━━━━━ SUPPLIED TEXT

And in the wake of the migrant crisis, it rings even more false. The words are being used interchangeably these days — but they mean vastly different things.

New York Times reporter Somini Sengupta recently highlighted that fact when she explained how being defined as one or another matters in the eyes of the law.

And that got English professor Bill Germano thinking about the actual etymology of the words. He wrote about the words for Chronicle of Higher Education’s Lingua Franca blog.

“It turns out that refugee and migrant first make their appearances in English within a year of each other in 1681 and 1682,” says Germano.

The word refugee comes from French and was first used in the modern context following the revocation of the Edict of Nantes in 1685, which sent the Protestant Huguenots to flee the religious persecution by the French King Louis XIV.

“This was now a group of people who were leaving France and became identified as refugees," Germano says. "With that, the word began its progress into the English language."

The term morphed by the 18th century, according to Germano, to encompass more than just people fleeing religious persecution to people fleeing war, violence and other persecution.

One of the earliest reported uses of the word migrant, according to the Oxford English Dictionary, says Germano, came from one of his favorite writers, Sir Thomas Browne’s book Letter to a Friend in 1672.

“He comes up with this term, but he’s talking about the movement of animals,” says Germano. “Birds in particular are described from the 1670s on as migrants. We might say migratory now, but migrant is the first use of the word.”

By the 18th century, says Germano, migrant became a term that was used much more broadly — for humans as well as animals. There are three key moments when these words are particularly active and interesting after their first emergence, according to Germano.

“One is around the French Revolution. We get a lot of these words because of the movement of large groups of people because of the French Revolution. The American Colonies and the early republic for words like emigrant and immigrant [as well]. And then World War II, which is profoundly important even only at the level of language, for helping to define what a displaced person is and then, in 1951 of course, when the resolution is passed, which helps us define what these terms legally are going to be,” says Germano.

One of the things that has always interested Germano is the layers of language history.

“As we use these terms, particularly now in this highly charged political environment, I think it's really interesting and very, very useful for us to look back at the history because the meaning don’t go entirely away. Words have consequences,” says Germano.

━━━━━━━━━━

▶ _EXERCISES TO COMPLETE_
(1) Check each statement against the text on the words refugee and migrant. Answer yes if it agrees or no if it does not, and quote the deciding words exactly. (a) The word refugee comes from German. (b) Bill Germano wrote about the words for a blog. (c) By the 18th century, the word migrant was used only for animals.
(2) According to the text on the words refugee and migrant, which French king's religious persecution did the Protestant Huguenots flee?

━━━━━ GIVEN DATA

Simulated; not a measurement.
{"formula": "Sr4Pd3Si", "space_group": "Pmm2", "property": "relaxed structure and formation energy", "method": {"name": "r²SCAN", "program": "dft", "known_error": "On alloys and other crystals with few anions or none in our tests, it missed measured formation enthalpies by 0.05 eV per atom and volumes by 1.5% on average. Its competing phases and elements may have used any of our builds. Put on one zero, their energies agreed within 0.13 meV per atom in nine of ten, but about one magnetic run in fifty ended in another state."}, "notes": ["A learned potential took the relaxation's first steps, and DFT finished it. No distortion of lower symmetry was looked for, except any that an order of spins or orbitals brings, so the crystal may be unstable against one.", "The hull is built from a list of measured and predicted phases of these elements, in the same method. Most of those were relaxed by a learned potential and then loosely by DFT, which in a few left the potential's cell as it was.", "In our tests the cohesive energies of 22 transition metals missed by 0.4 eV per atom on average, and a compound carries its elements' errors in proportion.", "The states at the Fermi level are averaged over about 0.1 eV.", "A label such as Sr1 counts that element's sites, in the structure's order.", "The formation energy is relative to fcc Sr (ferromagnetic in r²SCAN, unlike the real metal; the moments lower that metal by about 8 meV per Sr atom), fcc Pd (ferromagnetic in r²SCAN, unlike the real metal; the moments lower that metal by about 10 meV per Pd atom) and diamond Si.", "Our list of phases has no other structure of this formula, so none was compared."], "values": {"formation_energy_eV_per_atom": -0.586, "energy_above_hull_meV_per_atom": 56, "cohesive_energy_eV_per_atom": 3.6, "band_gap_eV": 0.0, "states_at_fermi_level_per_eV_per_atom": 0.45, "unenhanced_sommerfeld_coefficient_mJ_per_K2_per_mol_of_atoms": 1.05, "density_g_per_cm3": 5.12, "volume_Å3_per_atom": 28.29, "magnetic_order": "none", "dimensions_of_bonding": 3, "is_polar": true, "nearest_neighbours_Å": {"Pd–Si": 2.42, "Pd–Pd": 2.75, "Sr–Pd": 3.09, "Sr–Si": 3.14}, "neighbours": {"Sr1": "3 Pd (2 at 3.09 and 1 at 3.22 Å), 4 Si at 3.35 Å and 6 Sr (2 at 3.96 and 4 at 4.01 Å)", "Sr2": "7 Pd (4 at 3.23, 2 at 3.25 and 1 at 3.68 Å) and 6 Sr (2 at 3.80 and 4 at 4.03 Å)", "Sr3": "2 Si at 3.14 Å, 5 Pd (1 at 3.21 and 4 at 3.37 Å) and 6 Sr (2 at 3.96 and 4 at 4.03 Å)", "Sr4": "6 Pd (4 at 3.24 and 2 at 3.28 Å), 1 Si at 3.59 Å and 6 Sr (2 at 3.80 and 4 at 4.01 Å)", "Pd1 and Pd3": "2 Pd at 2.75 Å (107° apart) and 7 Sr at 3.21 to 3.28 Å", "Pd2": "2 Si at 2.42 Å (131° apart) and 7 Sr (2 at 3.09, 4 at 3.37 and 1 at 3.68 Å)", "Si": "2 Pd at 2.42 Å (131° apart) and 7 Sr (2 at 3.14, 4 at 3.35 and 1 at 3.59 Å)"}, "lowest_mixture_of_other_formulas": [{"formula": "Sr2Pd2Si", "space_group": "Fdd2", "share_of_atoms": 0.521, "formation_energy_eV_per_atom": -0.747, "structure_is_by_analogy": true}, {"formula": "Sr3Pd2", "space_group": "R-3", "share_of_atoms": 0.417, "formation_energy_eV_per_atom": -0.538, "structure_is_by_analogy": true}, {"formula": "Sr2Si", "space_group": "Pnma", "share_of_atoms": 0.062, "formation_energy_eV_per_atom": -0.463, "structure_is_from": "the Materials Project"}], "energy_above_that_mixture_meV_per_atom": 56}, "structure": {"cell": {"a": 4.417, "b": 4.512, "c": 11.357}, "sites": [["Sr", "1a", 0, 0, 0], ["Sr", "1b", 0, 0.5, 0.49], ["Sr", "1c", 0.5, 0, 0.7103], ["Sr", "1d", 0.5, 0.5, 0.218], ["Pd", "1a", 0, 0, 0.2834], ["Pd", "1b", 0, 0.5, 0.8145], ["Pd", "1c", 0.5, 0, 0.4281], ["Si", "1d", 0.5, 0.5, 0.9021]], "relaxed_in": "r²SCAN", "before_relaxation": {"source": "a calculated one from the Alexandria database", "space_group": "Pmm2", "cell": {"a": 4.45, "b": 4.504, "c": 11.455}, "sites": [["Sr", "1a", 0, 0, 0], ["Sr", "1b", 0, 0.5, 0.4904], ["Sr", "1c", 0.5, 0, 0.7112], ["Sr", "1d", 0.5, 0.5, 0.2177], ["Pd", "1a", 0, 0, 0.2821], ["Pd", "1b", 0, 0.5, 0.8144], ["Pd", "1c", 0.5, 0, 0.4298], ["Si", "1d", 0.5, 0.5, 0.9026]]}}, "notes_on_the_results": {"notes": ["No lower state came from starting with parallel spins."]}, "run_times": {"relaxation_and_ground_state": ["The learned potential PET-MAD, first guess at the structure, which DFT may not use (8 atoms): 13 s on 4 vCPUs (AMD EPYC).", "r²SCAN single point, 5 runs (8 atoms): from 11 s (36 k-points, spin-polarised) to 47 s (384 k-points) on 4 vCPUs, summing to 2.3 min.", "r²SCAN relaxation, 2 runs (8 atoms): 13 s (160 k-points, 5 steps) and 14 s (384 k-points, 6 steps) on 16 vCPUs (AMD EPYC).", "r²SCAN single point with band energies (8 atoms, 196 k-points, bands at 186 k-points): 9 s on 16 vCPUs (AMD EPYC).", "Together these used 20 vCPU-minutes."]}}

━━━━━━━━━━

▶ _EXERCISE RESULTS_
(1)
(a) No: "The word refugee comes from French"
(b) Yes: "He wrote about the words for Chronicle of Higher Education’s Lingua Franca blog."
(c) No: "for humans as well as animals"

(2) King Louis XIV